Another new arrival was the entire Booker shortlist in hardback, which was slammed down on the stone bench outside the front door by our postina, who could have left them with our neighbour downstairs, but didn't because she's like that. Their arrival makes Mama very happy, because now she has the promise of Verifiably Good Literature to keep her going through many happy autumn and winter evenings in front of the woodburner, a glass of Monsieur Lafarge's best by my side.
With the cold weather, the cats from the outlying regions - the outlaw cats as I always think of them - have been popping by to see if their currency is still valid up at the big house. And a new tabby, all pointed ears and hungry eyes, has been running the gauntlet of the residents every day now to grab something to eat and, once, to curl up on the sofa while no-one was looking.
And at last, Carmine's tabby matriarch finally brought this year's offspring to meet me. She lost the first litter of the year, which she had nested in our next-door-neighbour's bedroom, but was immediately pregnant again. She dropped the second litter a couple of months ago, and there were wild rumours of the existence of kittens hidden away in one of the more inaccessible gardens, but also of the intermittent presence of two hungry-looking foxes. I wasn't hopeful. So I was very happy to see the proud Mama jump up onto the terrace the other day, to hear a little mew behind her, "You mean it's up there?", and then to see a fluffy white head and two white paws appear over the edge.

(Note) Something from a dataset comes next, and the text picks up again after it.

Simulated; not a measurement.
{"formula": "TcI4", "space_group": "P2/c", "property": "band gap", "method": {"name": "HSE06, without phonons or spin–orbit coupling", "program": "dft", "known_error": "In our one test on a magnet of a 4d or 5d metal HSE06's gap was about 2 eV wider than the measured one, and in 44 magnetic insulators of 3d metals it missed by 0.7 eV on average."}, "notes": ["Whether the gap is direct is judged in the zone of the magnetic cell, which is twice as large as the crystal's primitive cell and folds its bands.", "Spin–orbit coupling, which is left out, may change this gap.", "The remaining notes are on the crystal's structure and ground state.", "r²SCAN+rVV10 can choose the wrong magnetic order, or give one to a crystal that really has none."], "caution": "The crystal's structure or ground state is in some doubt; see the notes after the results.", "structure": {"cell": {"a": 6.922, "b": 8.047, "c": 6.843, "beta": 108.08}, "sites": [["Tc", "2e", 0, 0.1409, 0.25], ["I", "4g", 0.2327, 0.116, 0.9934], ["I", "4g", 0.2504, 0.3644, 0.4721]], "relaxed_in": "r²SCAN+rVV10", "starting_structure": "a calculated one from the Alexandria database"}, "values": {"band_gap_eV": 1.45, "gap_type": "direct", "least_direct_gap_eV": 1.45, "band_gap_with_spin_orbit_eV": null}, "ground_state": {"method": "r²SCAN+rVV10", "program": "dft", "energy_above_hull_meV_per_atom": 0, "band_gap_eV": 0.89, "band_gap_with_spin_orbit_eV": 0.66, "magnetic_order": "antiferromagnetic"}, "notes_on_the_results": {"notes": ["HSE06 with spin–orbit coupling isn't set up here for magnets. The change that the coupling makes in r²SCAN+rVV10 would leave a gap of 1.22 eV, but what it does to this partly filled shell there needn't hold in HSE06.", "The remaining notes are on the crystal's structure and ground state.", "The ground state's band edges weren't searched for again with spin–orbit coupling, so its gap with that may be too wide."]}, "run_times": {"this_property": ["HSE06 single point with band energies (20 atoms, 12 k-points, bands at 6 k-points, spin-polarised): 2.3 min on 32 vCPUs (Intel Xeon)."]}}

So the orientation tour began :
"Okay, now listen carefully, here's where they put the normal cat food. It's fortified with calcium and vitamins and it's good for you, so get used to it..."

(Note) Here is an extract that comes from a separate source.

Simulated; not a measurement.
{"formula": "CsRbRe2O8", "space_group": "R-3m", "property": "Bader charges", "method": {"name": "r²SCAN, with Bader's analysis of the density", "program": "our DFT code", "known_error": "In our tests on over 100 crystals, our DFT code's and VASP's mean charges of an element differed by 0.01 e in the median, and by about 0.3 e at most, in perchlorates, where our DFT code's match a calculation with all the electrons."}, "notes": ["A Bader charge is not an oxidation state: in a salt it's usually smaller, and in an alloy it also counts how the atoms share the space.", "Our own script averages the atoms' charges, and gives any maximum of the density on a bond between two like atoms of a non-metal or metalloid to those atoms.", "The values leave out spin–orbit coupling.", "The remaining notes are on the crystal's structure and ground state.", "The gap in r²SCAN is typically 20 to 30% too narrow, by our tests."], "structure": {"cell": {"a": 6.234, "c": 21.592}, "sites": [["Cs", "3a", 0, 0, 0], ["Rb", "3b", 0, 0, 0.5], ["Re", "6c", 0, 0, 0.2351], ["O", "6c", 0, 0, 0.1547], ["O", "18h", 0.1508, 0.8492, 0.2619]], "relaxed_in": "r²SCAN", "starting_structure": "a calculated one from the Alexandria database"}, "values": {"mean_charges_e": {"Cs": 0.94, "Rb": 0.91, "Re": 2.89, "O": -0.95}, "mean_basin_volumes_Å3": {"Cs": 37.3, "Rb": 25.0, "Re": 12.1, "O": 19.4}}, "ground_state": {"method": "r²SCAN", "program": "our DFT code", "energy_above_hull_meV_per_atom": 26, "magnetic_order": "none"}, "notes_on_the_results": {"notes": ["The remaining notes are on the crystal's structure and ground state.", "The crystal's relaxation began in space group C2/m with 12 atoms in the primitive cell, and ended within 0.03 Å of the higher symmetry of space group R-3m."]}, "run_times": {"this_property": ["Our DFT code, r²SCAN single point with Bader charges (12 atoms, 180 k-points): 29 s on 4 vCPUs (Intel Xeon)."]}}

"...If you nose your way into the kitchen, there, by that big, warm, silver thing - especially when the tall guy's cooking, you might be able to wangle yourself some offcuts of fish or meat. Just tilt your head to one side, flash those big blue eyes and look cute..."
"Oh yeees, did I forget to tell you? This is your brother. The big people call him Trouble, because he is. If you have any further questions, just ask him!"
Now where has he got that gorgeous colouring from when most of the rest are tabbies?
Its father is, I'm guessing, a big white male from the same litter of AJ's girl cat, who is white and tabby. This is where it gets complicated - the big white male is also a child of the Mama cat who is herself descended from a white persian.
What a lovely story!!! I want to meet the cute little one!!!
tooo adorable... and very sweet photos
You're like the Mother Teresa of felines!
"...the children noticed with glee that the chestnuts have started to drop from the trees."
It's that time of year. I'm excited just like the kids, to be honest :-)
@LadyFi : Mother Teresa no. The Fool on the Hill, perhaps. Or, given that last spring we spent more money on vets bills (even though we don't consider ourselves cat owners) than we did on Christmas presents for the children, so perhaps Mother Christmas...?
I love the Fool on the Hill comment :)) It's like that with cats, isn't it? Our Bali boy treats us that way :)
Happy reading, Louise, and give my regards to the Monsieur.... :))
@Braja : The Fool on the Hill it is, then!